Work request:
Check each statement against the forum thread about the NC article and say yes or no according to whether it agrees, quoting the words from the thread that decide the matter.
1. The member who registered on 09-27-2005 agrees with everything in the article at any given moment.
2. The member who registered on 12-09-2004 finds the other site helpful, especially during time alone.
3. The member who registered on 09-06-2005 considers the article a terrible one.

NC does help! Here's a good/fun article

iVillage Member
Registered: 09-27-2005
NC does help! Here's a good/fun article
5
Mon, 10-10-2005 - 3:26pm

Hi everyone!

I find this to be a great article in my weaker moments! I still read it. A while back someone posted this and I found very helpful and it made me laugh (difficult to do in the initial recovery phase) Please take the time an read through it. While I can't say that I agree with "all" things at a given moment...I find the article to portray what any good girlfriend would say (Yes there is a man's version too...just not saved to my favorites:-). Hope this helps you and remember your healing is for you and at your pace!

http://www.breakupsurvivor.com/BreakupSurvivor/articles/articles.aspx?gender=Female

Hugs to all!
S~

iVillage Member
Registered: 12-09-2004
Mon, 10-10-2005 - 8:01pm

Hi luvyoufirst (great name, BTW),

I just wanted to truly thank you for placing that link on this site. Although I get most of my 'hard-core' issues answered here, I find the other site to be helpful especially when I'm in my alone time.

So thanks again!

To everyone else here: THIS TOO SHALL PASS....say it over and over and over an.. :o)

iVillage Member
Registered: 08-11-2004
Tue, 10-11-2005 - 3:01pm
Oh my god, that was such an awesome article, now all i have to do is hold myself to it!
iVillage Member
Registered: 09-06-2005
Tue, 10-11-2005 - 4:57pm
sorry, i have to dissagree with that article. no offense to you or anyone who agrees with it, but i didn't feel right if i didn't say this...i think it is a terrible article. i think it may give temporary releif(if that), but in the long run i think it will be so much more damaging than helpful. i can understand that when people are angry this article may be just what they need, but really, think about what it's really saying. anyways, that article got me pretty worked up and i truely do worry for everyone who is going to follow that advice, i won't go on anymore about it or get into detail because i'll never stop and i don't want to get worked up....just wanted to give my 2 cents.
iVillage Member
Registered: 10-22-2004
Fri, 10-14-2005 - 12:37am

I thought the article was somewhat good and had some points to follow. Tell me what you thought was the problem. I'm interested in what you have to say.

Supplied data:
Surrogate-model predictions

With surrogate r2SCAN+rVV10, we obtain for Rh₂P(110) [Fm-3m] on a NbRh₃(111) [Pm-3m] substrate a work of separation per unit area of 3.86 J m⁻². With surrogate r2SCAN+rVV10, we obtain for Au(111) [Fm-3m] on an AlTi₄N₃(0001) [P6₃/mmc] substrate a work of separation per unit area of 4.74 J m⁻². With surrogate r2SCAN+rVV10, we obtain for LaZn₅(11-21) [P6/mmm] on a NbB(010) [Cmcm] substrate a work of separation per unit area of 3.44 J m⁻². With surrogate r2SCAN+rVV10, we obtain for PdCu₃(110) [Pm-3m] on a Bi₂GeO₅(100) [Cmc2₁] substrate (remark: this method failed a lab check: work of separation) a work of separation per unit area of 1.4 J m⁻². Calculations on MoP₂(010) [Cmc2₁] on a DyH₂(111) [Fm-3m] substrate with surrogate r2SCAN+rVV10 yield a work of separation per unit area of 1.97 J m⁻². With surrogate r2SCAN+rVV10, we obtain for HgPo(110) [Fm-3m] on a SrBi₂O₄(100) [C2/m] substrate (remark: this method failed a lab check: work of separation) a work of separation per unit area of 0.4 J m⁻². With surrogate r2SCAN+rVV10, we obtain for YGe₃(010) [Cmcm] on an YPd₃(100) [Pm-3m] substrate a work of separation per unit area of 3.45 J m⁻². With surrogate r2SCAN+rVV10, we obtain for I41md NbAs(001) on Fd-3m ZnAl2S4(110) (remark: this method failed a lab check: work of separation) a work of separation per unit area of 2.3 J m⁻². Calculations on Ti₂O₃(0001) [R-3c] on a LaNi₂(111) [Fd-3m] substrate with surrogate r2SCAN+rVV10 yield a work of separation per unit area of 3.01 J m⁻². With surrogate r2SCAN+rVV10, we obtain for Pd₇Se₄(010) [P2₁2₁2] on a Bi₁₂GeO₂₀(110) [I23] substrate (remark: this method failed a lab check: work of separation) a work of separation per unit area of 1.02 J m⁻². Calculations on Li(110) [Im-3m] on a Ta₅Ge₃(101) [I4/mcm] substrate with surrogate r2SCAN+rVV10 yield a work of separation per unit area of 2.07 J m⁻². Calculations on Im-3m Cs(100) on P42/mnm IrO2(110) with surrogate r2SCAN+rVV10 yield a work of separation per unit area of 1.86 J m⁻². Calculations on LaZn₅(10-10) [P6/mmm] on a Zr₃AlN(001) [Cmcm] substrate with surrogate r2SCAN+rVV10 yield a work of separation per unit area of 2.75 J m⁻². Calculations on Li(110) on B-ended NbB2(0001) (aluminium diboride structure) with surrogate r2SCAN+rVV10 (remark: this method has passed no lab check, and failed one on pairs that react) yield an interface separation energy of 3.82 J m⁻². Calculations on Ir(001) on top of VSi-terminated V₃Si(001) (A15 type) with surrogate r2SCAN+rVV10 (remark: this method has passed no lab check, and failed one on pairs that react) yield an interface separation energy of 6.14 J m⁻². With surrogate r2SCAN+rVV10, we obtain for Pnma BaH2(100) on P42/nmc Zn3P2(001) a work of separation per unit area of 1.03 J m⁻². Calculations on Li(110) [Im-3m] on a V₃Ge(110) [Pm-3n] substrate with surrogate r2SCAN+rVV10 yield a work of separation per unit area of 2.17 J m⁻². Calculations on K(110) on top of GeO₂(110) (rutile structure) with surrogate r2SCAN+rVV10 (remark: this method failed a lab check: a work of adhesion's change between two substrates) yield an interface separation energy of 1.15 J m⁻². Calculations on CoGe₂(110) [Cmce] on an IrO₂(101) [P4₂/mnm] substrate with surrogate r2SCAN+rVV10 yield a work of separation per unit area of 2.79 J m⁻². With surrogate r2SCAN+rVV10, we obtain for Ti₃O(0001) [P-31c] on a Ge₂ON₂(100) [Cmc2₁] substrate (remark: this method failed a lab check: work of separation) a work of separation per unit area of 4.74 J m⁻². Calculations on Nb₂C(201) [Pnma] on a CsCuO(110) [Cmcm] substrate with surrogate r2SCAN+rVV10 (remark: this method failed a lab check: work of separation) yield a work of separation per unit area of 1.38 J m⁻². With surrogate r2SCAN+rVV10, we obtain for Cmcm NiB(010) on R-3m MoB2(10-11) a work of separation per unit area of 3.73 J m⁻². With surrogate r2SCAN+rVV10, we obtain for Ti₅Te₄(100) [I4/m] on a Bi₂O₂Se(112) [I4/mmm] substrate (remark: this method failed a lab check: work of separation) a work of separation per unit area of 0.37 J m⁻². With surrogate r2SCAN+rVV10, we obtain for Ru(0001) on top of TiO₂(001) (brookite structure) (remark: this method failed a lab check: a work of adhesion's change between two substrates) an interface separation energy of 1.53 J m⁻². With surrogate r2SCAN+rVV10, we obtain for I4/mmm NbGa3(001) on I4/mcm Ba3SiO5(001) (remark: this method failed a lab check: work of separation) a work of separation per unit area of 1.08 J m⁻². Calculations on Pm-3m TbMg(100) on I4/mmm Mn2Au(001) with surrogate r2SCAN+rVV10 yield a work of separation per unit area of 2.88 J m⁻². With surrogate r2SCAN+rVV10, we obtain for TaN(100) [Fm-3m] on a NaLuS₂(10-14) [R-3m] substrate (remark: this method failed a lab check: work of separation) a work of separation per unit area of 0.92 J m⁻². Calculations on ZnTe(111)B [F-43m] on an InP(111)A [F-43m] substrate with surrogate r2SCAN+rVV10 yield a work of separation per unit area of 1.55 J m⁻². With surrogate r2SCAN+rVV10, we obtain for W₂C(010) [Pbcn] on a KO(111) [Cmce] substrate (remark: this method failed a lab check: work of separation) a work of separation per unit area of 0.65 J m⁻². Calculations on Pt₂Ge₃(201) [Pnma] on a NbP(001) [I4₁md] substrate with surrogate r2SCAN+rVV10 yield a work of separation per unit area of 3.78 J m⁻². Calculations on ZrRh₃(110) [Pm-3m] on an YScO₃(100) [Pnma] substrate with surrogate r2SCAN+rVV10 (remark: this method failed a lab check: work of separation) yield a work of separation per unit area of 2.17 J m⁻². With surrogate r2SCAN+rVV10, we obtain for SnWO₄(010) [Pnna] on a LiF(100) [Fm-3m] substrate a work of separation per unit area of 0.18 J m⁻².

Exercise solution:
1. No: "I can't say that I agree with "all" things at a given moment"
2. Yes: "I find the other site to be helpful especially when I'm in my alone time"
3. Yes: "i think it is a terrible article"